To have a dog in the manger attitude is to be spiteful and mean-spirited.
To have a dog in the manger attitude is to be spiteful and mean-spirited.
The infamous ‘dog in a manger’, who occupied the manger not because he wanted to eat the hay there but to prevent the other animals from doing so, is generally said to have been the invention of the Greek storyteller Aesop (circa 600 BC).
Many of the fables that have been credited to Aesop do in fact date from well before the 5th century BC and modern scholarship doesn’t give much credence to the idea that Aesop’s Fables, as we now know them, were written by him at all. Accounts of Aesop’s life are vague and date from long after his death and some scholars doubt that there ever was a real Aesop. If he existed at all, it was as an editor of earlier Greek and Sumerian stories rather than as the writer of them.
Nothing written by Aesop now exists in any form. Nevertheless, you can go into any bookshop and buy a copy of ‘Aesop’s Fables‘ and, for this book more than others, that is largely thanks to the invention of the movable type printing press. Following the production of the Gutenberg Bible in the 1450s, European printers began to look around for other suitable works to print. What better way to educate the common herd than to provide them with the uplifting moral tales of Aesop? The German printer Heinrich Steinhowel set to the task and printed the first German version in 1480. The first English version followed soon after when Caxton adapted the German version into English in 1484.

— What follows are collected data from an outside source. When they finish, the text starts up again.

| Compound | Space group | Method | Bulk modulus [GPa] |
|---|---|---|---|
| orthorhombic KGeON | Pca2_1 | r2SCAN | 82 |
| tetragonal intermetallic Tb3Zn2 | I4/mmm | r²SCAN+rVV10 | 57 |
| AgGePS | Pca21 | r2SCAN | 65 |
| orthorhombic niobium aluminum carbide Nb4AlC2 | Cmcm | r2SCAN | 215 |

Calculated properties

Formula; Symmetry; Functional; Result
H₃LiO₅S; P1; r2SCAN meta-GGA; static dielectric constant ε_0 6
F₇GaHf; Cmme; r2SCAN meta-GGA; calculated minimum direct band gap 7.04 eV
Li₂RhSb; F4̄3m; r2SCAN meta-GGA; net magnetic moment μ 0.0 μB per atom
AuH₇K₃Pd₂; Pmmm; r2SCAN+rVV10; E_f -0.2 eV per atom
CdNa₆O₄; P4₂/nmc; r2SCAN meta-GGA; E_f -1.4 eV per atom
F₆Pb₂Sn; Pnma; r2SCAN+rVV10; net magnetic moment μ 0.0 μB per atom
B₄BeNi₃; Pmm2; r2SCAN meta-GGA; average volume per atom 8 Å³ per atom
BaGe2Te2F2; R3m; r2SCAN+rVV10; average volume per atom 25 Å³ per atom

It seems that Steinhowel had decided that Aesop’s fables weren’t quite uplifting enough and he added the ‘Dog in the Manger’ in his 1480 version. There’s no mention of the story in the Greek descriptions of the fables, some of which date from the 4th century BC. While not being included by Aesop, the story itself is ancient, having been cited in several early Greek texts and in English in John Gower’s Confessio Amantis, circa 1390:
Though it be not the hound’s habit
To eat chaff, yet will he warn off
An ox that commeth to the barn
Thereof to take up any food.
The first specific reference to ‘a dog in a manger’ is quite old, being first cited in William Bullein’s A dialogue against the feuer pestilence, 1564:
“Like vnto cruell Dogges liyng in a Maunger, neither eatyng the Haye theim selues ne sufferyng the Horse to feed thereof hymself.”
‘Dog in the manger’ is still used allusively to refer to any churlish behaviour of the ‘spoilsport’ sort. If Google searches are anything to go by, you are just as likely to find it written as ‘Dog in the manager’, a surreal version that escaped even the inventive Steinhowel.